We have defined and implemented a new, numerically stable and efficient algorithm to compute the secular evolution of planet crossing orbits. The output of this computation for all known Near Earth Asteroids is now available online. This is an important step forward, since the collision singularity previously prevented this computation. However, we are well aware that this has to be considered just a first step. The following are the main limitations of this theory, and our future work will try to remove them.

First, the averaging with respect to the fast angle variables $\ell, \ell'$ is applicable provided there are no mean motion resonances. We should detect this condition and either remove the corresponding proper elements, which are not reliable, from the catalog, or use a different definition and a different algorithm, possibly along the lines of ([Milani and Baccili 1998]).
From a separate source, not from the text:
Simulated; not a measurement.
{"formula": "Sr2Pd4InSi3", "space_group": "P-4m2", "property": "plasma frequency and Fermi velocity", "method": {"name": "r²SCAN", "program": "The DFT code and BoltzTraP2 26.3.1", "known_error": "In our tests on 28 metals, its plasma frequencies missed the measured ones by 13% in the median and were mostly too high, most of all in the magnets Fe and FeSn, at 1.7 and 2.6 times the measured."}, "notes": ["BoltzTraP2 interpolated the bands from 270 irreducible k-points. The sums over the Fermi surface are at 300 K, without spin–orbit coupling. The plasma frequency is Drude's, unscreened. All electrons are taken to have one mean free path λ, which isn't calculated. Correlations that make electrons heavier are left out."], "values": {"plasma_frequency_eV": 4.61, "rms_fermi_velocity_1e5_m_per_s": 5.6, "resistivity_times_mean_free_path_1e-16_ohm_m2": 13.6, "lowest_plasma_frequency_eV": 3.68, "highest_plasma_frequency_eV": 5.01, "resistivity_times_mean_free_path_along_best_axis_1e-16_ohm_m2": 11.1, "resistivity_times_mean_free_path_along_worst_axis_1e-16_ohm_m2": 24.7}, "structure": {"cell": {"a": 4.357, "c": 10.314}, "sites": [["Sr", "2g", 0, 0.5, 0.2438], ["Pd", "1a", 0, 0, 0], ["Pd", "1b", 0.5, 0.5, 0], ["Pd", "2g", 0, 0.5, 0.6486], ["In", "1c", 0.5, 0.5, 0.5], ["Si", "1d", 0, 0, 0.5], ["Si", "2g", 0, 0.5, 0.8854]], "relaxed_in": "r²SCAN", "starting_structure": "a calculated one from the Alexandria database"}, "ground_state": {"method": "r²SCAN", "program": "dft", "energy_above_hull_meV_per_atom": 47, "magnetic_order": "none"}, "notes_on_the_results": {"notes": ["The plasma frequency is 5.01 eV in the ab plane and 3.68 along c, with a root mean square of 4.61. On their own k-mesh, these sums have 0.51 states per eV and atom at the Fermi level.", "The resistivity times λ is 11.1 × 10⁻¹⁶ Ω m² in the ab plane and 24.7 along c, with a harmonic mean of 13.6."]}, "run_times": {"this_property": ["r²SCAN single point with band energies (10 atoms, 256 k-points, bands at 50 k-points): 28 s on 4 vCPUs (AMD EPYC).", "r²SCAN single point with band energies, 4 runs (10 atoms, 256 k-points): from 15 s (bands at 270 k-points) to 31 s (bands at 320 k-points) on 16 vCPUs (AMD EPYC), summing to 96 s.", "BoltzTraP2, band interpolation and Boltzmann transport, 3 runs (10 atoms, 8 bands): from 4 s (115 irreducible k-points) to 6 s (270 irreducible k-points) on 4 vCPUs (AMD EPYC), summing to 15 s.", "Together these used 28 vCPU-minutes."]}}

-0.03, "percent_on_the_guest": 0}, "lowest_empty_orbital": {"eV": 3.59, "percent_on_the_guest": 0}}}}, "DD-RSH-CAM": {"moments_and_shares": "Hirshfeld's and Voronoi's, in our DFT code", "nearest_atoms_of_the_replaced_atom_Å": {"O": [2.14, 2.14, 2.21, 2.21, 2.22, 2.22]}, "by_charge": {"+2": {"is_settled": false, "nearest_atoms_Å": {"O": [2.07, 2.07, 2.08, 2.08, 2.12, 2.12]}, "guest_off_its_site_Å": 0.22, "largest_move_of_a_host_atom_Å": 0.78, "the_cell's_moment_μB": 0, "highest_filled_orbital": {"eV": -0.07, "percent_on_the_guest": 0}, "lowest_empty_orbital": {"eV": 4.53, "percent_on_the_guest": 0}}, "0": {"is_settled": false, "no_atom_moved_in_this_functional": true, "nearest_atoms_Å": {"O": [2.09, 2.1, 2.14, 2.14, 2.19, 2.19]}, "guest_off_its_site_Å": 0.0, "largest_move_of_a_host_atom_Å": 0.07, "the_cell's_moment_μB": 0, "highest_filled_orbital": {"eV": -0.03, "percent_on_the_guest": 0}, "lowest_empty_orbital": {"eV": 4.69, "percent_on_the_guest": 0}}}}}, "structure": {"host": {"relaxed_in": "r²SCAN", "relaxed_by": "our DFT code", "cell": {"a": 10.157}, "sites": [["In", "8a", 0, 0, 0], ["In", "24d", 0.2839, 0, 0.25], ["O", "48e", 0.0954, 0.1401, 0.6322]], "starting_structure": "a measured one from the Crystallography Open Database"}, "defect_in_r²SCAN": {"supercell_vectors_Å": [[0.0, 0.0, -10.157], [0.0, 10.157, 0.0], [10.157, 0.0, 0.0]], "the_16_nearest_atoms_from_the_guest_by_charge_Å": {"+2, not settled": [["O", 0.88, -1.44, -1.22], ["O", 0.89, 1.44, 1.22], ["O", 0.54, -1.31, 1.55], ["O", 0.54, 1.31, -1.55], ["O", -1.96, -0.52, -0.56], ["O", -1.97, 0.52, 0.56], ["In", 1.97, 0.0, 2.56], ["In", 1.98, 0.0, -2.57], ["In", 1.96, -2.56, 0.33], ["In", 1.97, 2.56, -0.34], ["In", -0.49, 2.27, 2.64], ["In", -0.49, -2.28, -2.64], ["O", 3.28, -0.96, 1.1], ["O", 3.28, 0.96, -1.11], ["In", -0.55, -2.88, 2.55], ["In", -0.55, 2.88, -2.55]], "0": [["O", -1.52, -0.93, -1.09], ["O", -1.52, 0.94, 1.09], ["O", 0.73, -1.31, 1.53], ["O", 0.73, 1.31, -1.53], ["O", 1.21, -1.41, -1.19], ["O", 1.21, 1.41, 1.19], ["In", 2.18, 0.0, 2.53], ["In", 2.18, 0.0, -2.53], ["In", -0.34, 2.19, 2.53], ["In", -0.34, -2.19, -2.53], ["In", 2.18, -2.53, 0.33], ["In", 2.19, 2.54, -0.33], ["O", 3.53, -0.97, 1.11], ["O", 3.53, 0.97, -1.11], ["In", -2.88, 0.0, -2.53], ["In", -2.88, 0.0, 2.53]]}}}, "notes": {"on all the methods": ["Charges from +2 to −2 were calculated, in a supercell of 80 atoms whose images lie 10.2 Å apart. There, at one mean-value k-point, away from Γ, VASP relaxed 61 defect structures with PBEsol, and then, with r²SCAN, the best at each charge that the defect held. A relaxation stops, often at its first step in the second functional, once it is predicted to gain under 4 meV more in the first or 8 meV in the second, and that gain is counted. One that runs out of steps may have up to 50 meV left. The size correction (after Kumagai and Oba) uses a static permittivity of 10.5. Of the structures in PBEsol, 16 began from random distortions on the reported site, at charges of +2 and 0, and eleven of these came to no usable end. Where PBEsol left other forms near the best there, the lowest few were relaxed in r²SCAN too. That stage found no clearly lower state that is counted. Each of two sites of In had its own search through the charges. The numbers here are for the site In2, on which the defect costs least in r²SCAN, to within 0.1 eV, in mid-gap.", "The levels on the other site are only for information, and are from r²SCAN's energies in the first supercell, counted from HSE06's valence-band top. On In1 it costs 0.05 eV more in mid-gap, and has (+1/0) at 0.35 eV.", "An electron that might trap itself beside it wasn't sought.", "This Sc has no valence electron left to give once the defect's charge is 0, so at +2 the further holes are on the host's atoms.", "Only the nearest neighbours are listed, so longer bonds may be left out.", "An element's sites are numbered in the order in which the structure lists them.", "Every value leaves out spin–orbit coupling, which in r²SCAN hardly changes the host's gap.", "The host was relaxed with its symmetry kept. On a coarser k-mesh that both codes took, VASP's gap with the supercell's PAW files differs from our DFT code's in HSE06 by +0.003 eV (+0.1%), and in DD-RSH-CAM by −0.003 eV (−0.1%).", "DD-RSH-CAM's share of exact exchange comes from the electronic permittivity in r²SCAN, and wasn't made self-consistent. Fitted to the screening in the random-phase approximation on r²SCAN's bands, its inverse range is 1.40 Å⁻¹.", "The search can still miss a lower structure. In 91 settled defects of a random sample, twelve further random starting structures at each charge that they held lowered the least energy at some Fermi level by over 0.1 eV in 11, in r²SCAN's first supercell. The median of those falls was 0.4 eV (17% of the gap), and the largest 1.9 eV. One of them proved to be only scatter in the size correction, and at least one more didn't hold in the larger supercell. Counting unstable charges too, 27 of 424 states fell by over 0.1 eV. This record's values include no such further search.", "To scale any error here, 0.1 eV is 3.8% of this crystal's gap in HSE06. The tests and other runs of ours that the methods' notes cite mostly used earlier builds of the programs."], "on r²SCAN": ["Aligned by the mean electrostatic potential, HSE06's valence-band top lies 0.75 eV below r²SCAN's, and its conduction-band bottom 0.19 eV above r²SCAN's, whose gap is 1.66 eV with the supercell's settings. Unless it is said below, a deep level stays put while those edges move, so its depth changes by that edge's shift.", "With r²SCAN, VASP also relaxed the states that are stable or nearly so in a larger supercell, of 160 atoms whose images lie 14.4 Å apart, and corrected them likewise. That changed their energies by +0.02 eV at +2, +0.01 eV at +1 with the hole trapped and 0.00 eV at 0. The results include those changes, while the structures and the relaxation that follows a capture are the first cell's. Any other charge takes the change of the nearest one that was repeated without a trapped carrier. Counting from the valence-band top, the first cell alone gave (+2/0) at 0.58 eV. Not all of that is settled.", "At a charge of 0, it has 6 O at 2.09 to 2.20 Å, where In had 6 O at 2.14 to 2.23 Å. At a charge of +2, it has 6 O at 2.08 to 2.11 Å, where In had 6 O at 2.14 to 2.23 Å, and 2 O atoms have moved 0.7 Å off their sites, and two O have formed a bond of 1.53 Å.", "The following capture's numbers are only for information, and aren't settled, since the energy of one of its two charges isn't. At a charge of +1 the defect can capture an electron from the conduction-band bottom, which frees 2.18 eV. The atoms then move, by 2.1 amu^½ Å in mass-weighted distance, and give 0.84 eV to phonons, so the emission peaks at 1.34 eV. Of that relaxation, 0.25 eV is the correction for the cell's size, mostly for the ions' polarisation beyond it. The motion and its forces are only those within the cell. By the forces that set off that motion, the phonons' mean energy is 47 meV, and so the Huang–Rhys factor is 18. That makes the band 0.47 eV wide at half its height in the cold, and 0.55 eV at 300 K. The two states' parabolas cross 0.54 eV up, which is the classical barrier to capture without light. Any error in HSE06's gap passes into these energies. This capture is at the level (+1/0), 0.42 eV above the valence-band top and 2.18 eV below the conduction-band bottom. That isn't among the levels above, since the state at a charge of +1 misses being stable by 0.15 eV where it comes nearest. In that state the hole traps itself. 52% of its orbital is on one O, with 18% on another O nearby. The first O's bond to Sc, of 2.09 Å, lengthens by 0.02 Å, and its 3 bonds to In, of 2.19 to 2.25 Å, lengthen by between 0.06 and 0.26 Å. The O moves 0.19 Å relative to those neighbours.", "Where Sc has a partly filled d or f shell, its levels are less sure, since r²SCAN misplaces such a shell.", "At a charge of +2, but for the move of the valence-band top to HSE06's, holes are bound hardly more deeply than in the perfect crystal, if at all, and may lie on the host. So that charge isn't counted. The charge +1 misses being stable by 0.15 eV. But its hole is taken to move with the valence-band top from r²SCAN to HSE06, which adds 0.75 eV, while those at +2 aren't, in much the same structure. So it may be stable, and its energy and levels aren't settled. Whether a charge more positive than 0 is stable isn't known, since that turns on an energy that this method can't give.", "These numbers aren't settled, and are only for information. With the Fermi level at the valence-band top, the formation energy came out at −0.91 eV at a charge of +2 and −0.19 eV at +1. A localised carrier's energy is from an orbital of the distorted cell without it, and moves with its band edge from r²SCAN to HSE06. Counted from the valence-band top, the runs put the level (+2/0) at 0.57 eV.", "O₂ is taken as no richer than at 1000 K and 1 bar, and all else is at 0 K.", "HSE06 often makes so wide a gap too narrow, by a few tenths of an eV or, in the widest, by over 2 eV, so levels may lie further from one edge or both than is given, and one just inside the true gap may be missed. The edges' error also passes into the formation energies of charged states, and of those with a shallow or localised carrier.", "The chemical potentials rest on energies at 0 K in r²SCAN, by our DFT code, of the elements, the host and any competing phases, each relaxed within its symmetry and searched for lower magnetic states in small cells. Those phases were picked from lists of known and predicted crystals by earlier calculations and learned potentials' estimates, so one may have been missed. Unmeasured cells that seem to be only the host with a little of the guest weren't counted.", "The formation energy depends only on the difference between the two chemical potentials, and other pairs may give the same."], "on HSE06": ["Our DFT code then relaxed the perfect cell and three of the defect's structures in HSE06, on the same lattice. The perfect cell's atoms hardly moved. The valence-band top is the perfect cell's highest level, moved by HSE06's step from its k-point to the true top, and the gap of 2.6 eV is HSE06's by our DFT code.", "The study in r²SCAN has these doubts. At a charge of +2, but for the move of the valence-band top to HSE06's, holes are bound hardly more deeply than in the perfect crystal, if at all, and may lie on the host. So that charge isn't counted. The charge +1 misses being stable by 0.15 eV. But its hole is taken to move with the valence-band top from r²SCAN to HSE06, which adds 0.75 eV, while those at +2 aren't, in much the same structure. So it may be stable, and its energy and levels aren't settled. Whether a charge more positive than 0 is stable isn't known, since that turns on an energy that this method can't give. The hybrid started only from its structures, so a level beside a charge of +2 isn't settled here either.", "At each structure's end our DFT code searched for a lower electronic state, with the net spin free. The atoms were held in that search, so it can miss a state that is lower only once they have moved. For the states that count it found none more than 0.03 eV lower.", "With r²SCAN, VASP also relaxed the states that are stable or nearly so in a larger supercell, of 160 atoms whose images lie 14.4 Å apart, and corrected them likewise. That changed their energies by +0.02 eV at +2, +0.01 eV at +1 and 0.00 eV at 0. HSE06 wasn't run in that cell, and its energies at those charges are given the same changes. Any other charge takes the change of the nearest one that was repeated without a trapped carrier. Where its own hole is spread and not trapped, that state takes the change of the one without it.", "As the Fermi level rises through the gap, the defect's charge seems to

Second, this theory is of order zero in the eccentricities and inclinations of the perturbing planet; an extension to at least order one in these small quantities would be necessary. This would significantly improve the accuracy, hence the stability in time of the proper elements, and also improve the secular frequencies and allow to better detect the orbits affected by secular resonances.

Third, the very occurrence of crossings, the encounter conditions, and especially the times of the node crossings are significantly affected by the eccentricity of the target planet; even the Earth's current eccentricity of $0.017$ is not negligible.

Fourth, the proper elements should be computed starting from mean elements, that is after removing the short periodic perturbations.